Does he speak on behalf of The Mountaineers here?
Is he implying that only people who have been members of well-established organizations have the right to gather, share information, and enjoy the outdoors together?

Sort of makes me wonder why The Mountaineers posted this article?
Does he really speak on behalf of them? Does this opinion represent this reputable organization?
Or are we to belief that there are some people to be more deserving of having access to public land than others?

Summit of Mt. Eillinor on a Friday in August - we had to share the view with 5 other people... oh the horror.

Summit of Mt. Eillinor on a Friday in August 2014 – we had to share the view with 5 other people… oh the horror!

At last, towards the end he buries a tiny nugget of truth in his article:

“We need more access, not less if we are to accommodate a growing population — and if we are to disperse them so that their impact is light and their outdoor experience is optimal.”

Yes, more access. That is the right direction. At last he hasn’t completely lost it, or has he? Of course he doesn’t really offer any ideas or solutions. Craig just wants to make sure that those pesky people enjoying the outdoors are not on his trails.
Optimal experience” is not defined at all. But it surely must include staying far way from anywhere he hikes.

“We really need to hold ourselves accountable for not being more active in protecting our interests.”

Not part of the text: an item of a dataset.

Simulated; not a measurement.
{"material": "amorphous Hf₀.₅Sr₀.₅O₁.₂₉N₀.₁₄ on GaN", "family": "amorphous insulators on GaN and silicon carbide", "design": {"channel": "GaN", "host": "Hf", "guest": "Sr", "share": 0.5, "nitrogen": 0.1}, "what": "one periodic stack of amorphous Hf₀.₅Sr₀.₅O₁.₂₉N₀.₁₄ and GaN(0001), with two interfaces", "formula": "Ga120Hf22Sr22H18N128O63", "method": "Quenched from the melt with the learned potential PET-MAD, and partly relaxed in r²SCAN with the channel's inner planes held. The barriers use this stack's line-up, HSE06 edges for the channel, and dielectric-dependent PBE0 edges for the vibrating glass. The channel is two mirrored halves, whose backs are capped with hydrogen and face each other across a gap.", "check_against_measurements": {"summary": "Barriers for holes were compared with 18 photoemission values from three groups, mostly of simple oxides on GaN. A change of insulator within one group's values was 0.63 eV off, against 1.03 eV for predicting no change, but among the metal oxides alone it was hardly better than predicting no change. Barriers for electrons failed the same check (1.6 eV off, no better than no change), and oxynitrides, the interface's own dipole and the other properties are unchecked.", "properties": {"barrier for holes": {"bar": "missed, with an error in a change of 0.63 eV, where 0.5 was allowed and predicting no change gives 1.03", "least_change_taken_as_resolved": "0.65 eV"}}, "failed": {"barrier for electrons": "an error in a change of 1.63 eV, against a bar of 0.50 and 1.60 for predicting no change"}}, "known_limit": "Against 12 measured cases on GaN and SiC, ten of this method's conduction edges were within about 0.8 eV, as often high as low. MgO's was about 3 eV too low, and that of an oxide of Al and Ti 1.5 eV too high. So a change in the barrier for electrons between insulators was no better than predicting none.", "caveats": ["By our own rule, a cell is partly crystallised if its cations' strongest Bragg peak is over half a perfect crystal's. Glassy ones have 0.15 to 0.4 of it, and some lie between.", "The hybrid's gaps of these glasses can miss those of real films by about 2 eV either way. Silica's is 9.9 eV against a measured 8.9 (Afanas'ev and Stesmans, 2000), and MgO's barriers on GaN are 2.3 eV for holes and 0.1 for electrons, against a measured 1.2 and 2.8 (Supardan and colleagues, 2019)."], "against_photoemission": "This very pair wasn't compared. In the check's HfO₂ on GaN, the barrier for holes is 0.31 eV above the median of 2 series of measurements (whose values span 1.3 eV). Nitrogen moves the valence edge, and this design may miss by another amount.", "quench_ps": 13.8, "partly_crystallised": false, "strongest_bragg_peak_of_the_cations": 0.218, "barriers_ev": {"electrons": 1.297, "holes": 0.279}, "r2scan_gap_at_one_k_point_ev": 0.026, "largest_force_left_ev_angstrom": 0.162, "structure_from_learned_potential": {"lattice_angstrom": [[9.567, 5.524, 0.0], [-9.567, 5.524, 0.0], [0.0, 0.0, 48.826]], "sites_fractional": [["Ga", 0.0012, 0.4999, 0.5669], ["Ga", 0.1658, 0.8349, 0.5739], ["Ga", 0.9952, 0.9957, 0.5736], ["Ga", 0.1664, 0.3339, 0.5765], ["Ga", 0.3376, 0.67, 0.5767], ["Ga", 0.3262, 0.1638, 0.5748], ["Ga", 0.5011, 0.4998, 0.5762], ["Ga", 0.6668, 0.8283, 0.5742], ["Ga", 0.4951, 0.0051, 0.5738], ["Ga", 0.6631, 0.33, 0.5643], ["Ga", 0.8287, 0.6651, 0.5751], ["Ga", 0.8295, 0.1627, 0.5763], ["N", 0.1679, 0.6677, 0.5617], ["N", 0.3288, 0.0009, 0.5604], ["N", 0.1619, 0.1661, 0.5616], ["N", 0.3333, 0.4996, 0.5631], ["N", 0.5023, 0.8389, 0.5622], ["N", 0.4948, 0.3296, 0.5614], ["N", 0.6647, 0.6619, 0.5606], ["N", 0.8311, 0.9997, 0.5618], ["N", 0.6678, 0.1654, 0.5604], ["N", 0.8323, 0.4995, 0.5611], ["N", 0.9957, 0.8291, 0.5612], ["N", 0.9969, 0.3301, 0.5624], ["Ga", 0.17, 0.6695, 0.5207], ["Ga", 0.3329, 0.0006, 0.5209], ["Ga", 0.1659, 0.1665, 0.5216], ["Ga", 0.3334, 0.5002, 0.5224], ["Ga", 0.5006, 0.8337, 0.5219], ["Ga", 0.4957, 0.3331, 0.5204], ["Ga", 0.6661, 0.6661, 0.5212], ["Ga", 0.8328, 0.9993, 0.5216], ["Ga", 0.667, 0.1632, 0.52], ["Ga", 0.8342, 0.5028, 0.5193], ["Ga", 0.9997, 0.8333, 0.5213], ["Ga", 0.9999, 0.3302, 0.521], ["N", 0.0, 0.5, 0.5083], ["N", 0.1667, 0.8333, 0.5083], ["N", 0.0, 0.0, 0.5083], ["N", 0.1667, 0.3333, 0.5083], ["N", 0.3333, 0.6667, 0.5083], ["N", 0.3333, 0.1667, 0.5083], ["N", 0.5, 0.5, 0.5083], ["N", 0.6667, 0.8333, 0.5083], ["N", 0.5, 0.0, 0.5083], ["N", 0.6667, 0.3333, 0.5083], ["N", 0.8333, 0.6667, 0.5083], ["N", 0.8333, 0.1667, 0.5083], ["Ga", 0.0, 0.5, 0.4683], ["Ga", 0.1667, 0.8333, 0.4683], ["Ga", 0.0, 0.0, 0.4683], ["Ga", 0.1667, 0.3333, 0.4683], ["Ga", 0.3333, 0.6667, 0.4683], ["Ga", 0.3333, 0.1667, 0.4683], ["Ga", 0.5, 0.5, 0.4683], ["Ga", 0.6667, 0.8333, 0.4683], ["Ga", 0.5, 0.0, 0.4683], ["Ga", 0.6667, 0.3333, 0.4683], ["Ga", 0.8333, 0.6667, 0.4683], ["Ga", 0.8333, 0.1667, 0.4683], ["N", 0.1667, 0.6667, 0.4551], ["N", 0.3333, 1.0, 0.4551], ["N", 0.1667, 0.1667, 0.4551], ["N", 0.3333, 0.5, 0.4551], ["N", 0.5, 0.8333, 0.4551], ["N", 0.5, 0.3333, 0.4551], ["N", 0.6667, 0.6667, 0.4551], ["N", 0.8333, 1.0, 0.4551], ["N", 0.6667, 0.1667, 0.4551], ["N", 0.8333, 0.5, 0.4551], ["N", 0.0, 0.8333, 0.4551], ["N", 1.0, 0.3333, 0.4551], ["Ga", 0.1667, 0.6667, 0.4151], ["Ga", 0.3333, 1.0, 0.4151], ["Ga", 0.1667, 0.1667, 0.4151], ["Ga", 0.3333, 0.5, 0.4151], ["Ga", 0.5, 0.8333, 0.4151], ["Ga", 0.5, 0.3333, 0.4151], ["Ga", 0.6667, 0.6667, 0.4151], ["Ga", 0.8333, 1.0, 0.4151], ["Ga", 0.6667, 0.1667, 0.4151], ["Ga", 0.8333, 0.5, 0.4151], ["Ga", 0.0, 0.8333, 0.4151], ["Ga", 1.0, 0.3333, 0.4151], ["N", 0.0, 0.5, 0.402], ["N", 0.1667, 0.8333, 0.402], ["N", 0.0, 0.0, 0.402], ["N", 0.1667, 0.3333, 0.402], ["N", 0.3333, 0.6667, 0.402], ["N", 0.3333, 0.1667, 0.402], ["N", 0.5, 0.5, 0.402], ["N", 0.6667, 0.8333, 0.402], ["N", 0.5, 0.0, 0.402], ["N", 0.6667, 0.3333, 0.402], ["N", 0.8333, 0.6667, 0.402], ["N", 0.8333, 0.1667, 0.402], ["Ga", 0.0, 0.5, 0.3619], ["Ga", 0.1667, 0.8333, 0.3619], ["Ga", 0.0, 0.0, 0.3619], ["Ga", 0.1667, 0.3333, 0.3619], ["Ga", 0.3333, 0.6667, 0.3619], ["Ga", 0.3333, 0.1667, 0.3619], ["Ga", 0.5, 0.5, 0.3619], ["Ga", 0.6667, 0.8333, 0.3619], ["Ga", 0.5, 0.0, 0.3619], ["Ga", 0.6667, 0.3333, 0.3619], ["Ga", 0.8333, 0.6667, 0.3619], ["Ga", 0.8333, 0.1667, 0.3619], ["N", 0.1667, 0.6667, 0.3488], ["N", 0.3333, 1.0, 0.3488], ["N", 0.1667, 0.1667, 0.3488], ["N", 0.3333, 0.5, 0.3488], ["N", 0.5, 0.8333, 0.3488], ["N", 0.5, 0.3333, 0.3488], ["N", 0.6667, 0.6667, 0.3488], ["N", 0.8333, 1.0, 0.3488], ["N", 0.6667, 0.1667, 0.3488], ["N", 0.8333, 0.5, 0.3488], ["N", 0.0, 0.8333, 0.3488], ["N", 1.0, 0.3333, 0.3488], ["H", 0.3333, 1.0, 0.3279], ["H", 0.1667, 0.1667, 0.3279], ["H", 0.3333, 0.5, 0.3279], ["H", 0.5, 0.8333, 0.3279], ["H", 0.6667, 0.6667, 0.3279], ["H", 0.6667, 0.1667, 0.3279], ["H", 0.8333, 0.5, 0.3279], ["H", 0.0, 0.8333, 0.3279], ["H", 1.0, 0.3333, 0.3279], ["Ga", 0.0018, 0.5037, 0.0006], ["Ga", 0.1718, 0.8421, 0.0043], ["Ga", 0.9926, 0.9898, 0.9999], ["Ga", 0.1688, 0.3401, 0.9985], ["Ga", 0.3329, 0.6732, 0.0017], ["Ga", 0.327, 0.1689, 0.9975], ["Ga", 0.5022, 0.5033, 0.0096], ["Ga", 0.664, 0.8347, 0.9988], ["Ga", 0.4998, 0.9982, 0.9978], ["Ga", 0.6679, 0.3361, 0.9989], ["Ga", 0.8362, 0.6667, 0.0015], ["Ga", 0.8423, 0.1683, 0.0026], ["N", 0.1663, 0.6698, 0.0144], ["N", 0.3418, 0.011, 0.013], ["N", 0.1594, 0.1667, 0.0115], ["N", 0.3342, 0.5038, 0.0134], ["N", 0.5019, 0.8361, 0.0134], ["N", 0.4997, 0.3334, 0.0124], ["N", 0.67, 0.6714, 0.0131], ["N", 0.8295, 0.9956, 0.0135], ["N", 0.6689, 0.1681, 0.0114], ["N", 0.8322, 0.4982, 0.0131], ["N", 0.9989, 0.8317, 0.0151], ["N", 0.0055, 0.3399, 0.0134], ["Ga", 0.1661, 0.6667, 0.0541], ["Ga", 0.3359, 0.0024, 0.0532], ["Ga", 0.1654, 0.1664, 0.0523], ["Ga", 0.3305, 0.5, 0.0545], ["Ga", 0.501, 0.8347, 0.0533], ["Ga", 0.4999, 0.33, 0.0539], ["Ga", 0.6699, 0.6704, 0.0544], ["Ga", 0.8331, 0.9991, 0.0535], ["Ga", 0.6664, 0.1662, 0.0525], ["Ga", 0.8333, 0.4992, 0.0534], ["Ga", 0.9999, 0.8338, 0.0543], ["Ga", 0.0011, 0.3345, 0.0535], ["N", 0.0, 0.5, 0.0663], ["N", 0.1667, 0.8333, 0.0663], ["N", 0.0, 0.0, 0.0663], ["N", 0.1667, 0.3333, 0.0663], ["N", 0.3333, 0.6667, 0.0663], ["N", 0.3333, 0.1667, 0.0663], ["N", 0.5, 0.5, 0.0663], ["N", 0.6667, 0.8333, 0.0663], ["N", 0.5, 0.0, 0.0663], ["N", 0.6667, 0.3333, 0.0663], ["N", 0.8333, 0.6667, 0.0663], ["N", 0.8333, 0.1667, 0.0663], ["Ga", 0.0, 0.5, 0.1064], ["Ga", 0.1667, 0.8333, 0.1064], ["Ga", 0.0, 0.0, 0.1064], ["Ga", 0.1667, 0.3333, 0.1064], ["Ga", 0.3333, 0.6667, 0.1064], ["Ga", 0.3333, 0.1667, 0.1064], ["Ga", 0.5, 0.5, 0.1064], ["Ga", 0.6667, 0.8333, 0.1064], ["Ga", 0.5, 0.0, 0.1064], ["Ga", 0.6667, 0.3333, 0.1064], ["Ga", 0.8333, 0.6667, 0.1064], ["Ga", 0.8333, 0.1667, 0.1064], ["N", 0.1667, 0.6667, 0.1195], ["N", 0.3333, 1.0, 0.1195], ["N", 0.1667, 0.1667, 0.1195], ["N", 0.3333, 0.5, 0.1195], ["N", 0.5, 0.8333, 0.1195], ["N", 0.5, 0.3333, 0.1195], ["N", 0.6667, 0.6667, 0.1195], ["N", 0.8333, 1.0, 0.1195], ["N", 0.6667, 0.1667, 0.1195], ["N", 0.8333, 0.5, 0.1195], ["N", 0.0, 0.8333, 0.1195], ["N", 1.0, 0.3333, 0.1195], ["Ga", 0.1667, 0.6667, 0.1596], ["Ga", 0.3333, 1.0, 0.1596], ["Ga", 0.1667, 0.1667, 0.1596], ["Ga", 0.3333, 0.5, 0.1596], ["Ga", 0.5, 0.8333, 0.1596], ["Ga", 0.5, 0.3333, 0.1596], ["Ga", 0.6667, 0.6667, 0.1596], ["Ga", 0.8333, 1.0, 0.1596], ["Ga", 0.6667, 0.1667, 0.1596], ["Ga", 0.8333, 0.5, 0.1596], ["Ga", 0.0, 0.8333, 0.1596], ["Ga", 1.0, 0.3333, 0.1596], ["N", 0.0, 0.5, 0.1727], ["N", 0.1667, 0.8333, 0.1727], ["N", 0.0, 0.0, 0.1727], ["N", 0.1667, 0.3333, 0.1727], ["N", 0.3333, 0.6667, 0.1727], ["N", 0.3333, 0.1667, 0.1727], ["N", 0.5, 0.5, 0.1727], ["N", 0.6667, 0.8333, 0.1727], ["N", 0.5, 0.0, 0.1727], ["N", 0.6667, 0.3333, 0.1727], ["N", 0.8333, 0.6667, 0.1727], ["N", 0.8333, 0.1667, 0.1727], ["Ga", 0.0, 0.5, 0.2128], ["Ga", 0.1667, 0.8333, 0.2128], ["Ga", 0.0, 0.0, 0.2128], ["Ga", 0.1667, 0.3333, 0.2128], ["Ga", 0.3333, 0.6667, 0.2128], ["Ga", 0.3333, 0.1667, 0.2128], ["Ga", 0.5, 0.5, 0.2128], ["Ga", 0.6667, 0.8333, 0.2128], ["Ga", 0.5, 0.0, 0.2128], ["Ga", 0.6667, 0.3333, 0.2128], ["Ga", 0.8333, 0.6667, 0.2128], ["Ga", 0.8333, 0.1667, 0.2128], ["N", 0.1667, 0.6667, 0.2259], ["N", 0.3333, 1.0, 0.2259], ["N", 0.1667, 0.1667, 0.2259], ["N", 0.3333, 0.5, 0.2259], ["N", 0.5, 0.8333, 0.2259], ["N", 0.5, 0.3333, 0.2259], ["N", 0.6667, 0.6667, 0.2259], ["N", 0.8333, 1.0, 0.2259], ["N", 0.6667, 0.1667, 0.2259], ["N", 0.8333, 0.5, 0.2259], ["N", 0.0, 0.8333, 0.2259], ["N", 1.0, 0.3333, 0.2259], ["H", 0.3333, 1.0, 0.2468], ["H", 0.1667, 0.1667, 0.2468], ["H", 0.3333, 0.5, 0.2468], ["H", 0.5, 0.8333, 0.2468], ["H", 0.6667, 0.6667, 0.2468], ["H", 0.6667, 0.1667, 0.2468], ["H", 0.8333, 0.5, 0.2468], ["H", 0.0, 0.8333, 0.2468], ["H", 1.0, 0.3333, 0.2468], ["O", 0.9474, 0.9421, 0.9636], ["Sr", 0.0125, 0.9561, 0.8737], ["Hf", 0.8647, 0.2012, 0.6516], ["O", 0.9064, 0.0989, 0.8629], ["Sr", 0.8371, 0.5497, 0.6856], ["O", 0.2311, 0.1196, 0.838], ["O", 0.832, 0.9487, 0.9109], ["O", 0.3498, 0.694, 0.6128], ["O", 0.161, 0.7046, 0.764], ["Sr", 0.5246, 0.6059, 0.8796], ["O", 0.338, 0.4007, 0.8539], ["O", 0.2792, 0.0119, 0.7181], ["Sr", 0.5114, 0.7835, 0.8158], ["O", 0.4857, 0.3527, 0.9], ["O", 0.3081, 0.1674, 0.6131], ["Sr", 0.0974, 0.3272, 0.8713], ["O", 0.0567, 0.4465, 0.905], ["N", 0.6139, 0.7696, 0.7241], ["Hf", 0.3422, 0.2265, 0.8737], ["O", 0.5133, 0.216, 0.849], ["O", 0.4904, 0.943, 0.7499], ["N", 0.5255, 0.8945, 0.8967], ["O", 0.729, 0.0384, 0.6716], ["Hf", 0.4834, 0.8047, 0.9369], ["Hf", 0.3722, 0.1147, 0.8121],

Our interests? Yeah, he lost it.

I have an idea that would help with that accountability: How about some pitchforks. Gather on the edge of town and scare the newcomers away. How dare they want to invade his personal space, which hypocritically enough includes ‘public land’.

“We just need to make sure we can get to them first.”

Aha, we must be talking about a cast system. A hierarchy.
The deserving people~ the ones who’ve been writing guide books for many years and paid membership dues versus the undeserving, the simple folks~ The ones who hang out on pesky social media sites and go to ‘meet ups’.

Listen Craig, I didn’t grow up here, I’m relatively new to the Pacific Northwest and I’m raising two children here and they are hiking with me. Let me apologize for nothing, I love this place and I too want a piece of it, just like you.

But I got a solution for you. How about you stay off the trails for awhile. Stop polluting our environment with your thoughts, and your agenda. There are too many people like you, who have this sense of entitlement about the outdoors here in the Pacific Northwest, and quite frankly it stinks.

It’s my turn now and I feel like the trails are overrun by people like you, who secretly, and not so secretly wish that they could own this place for themselves.

You don’t own this land. Deal with it.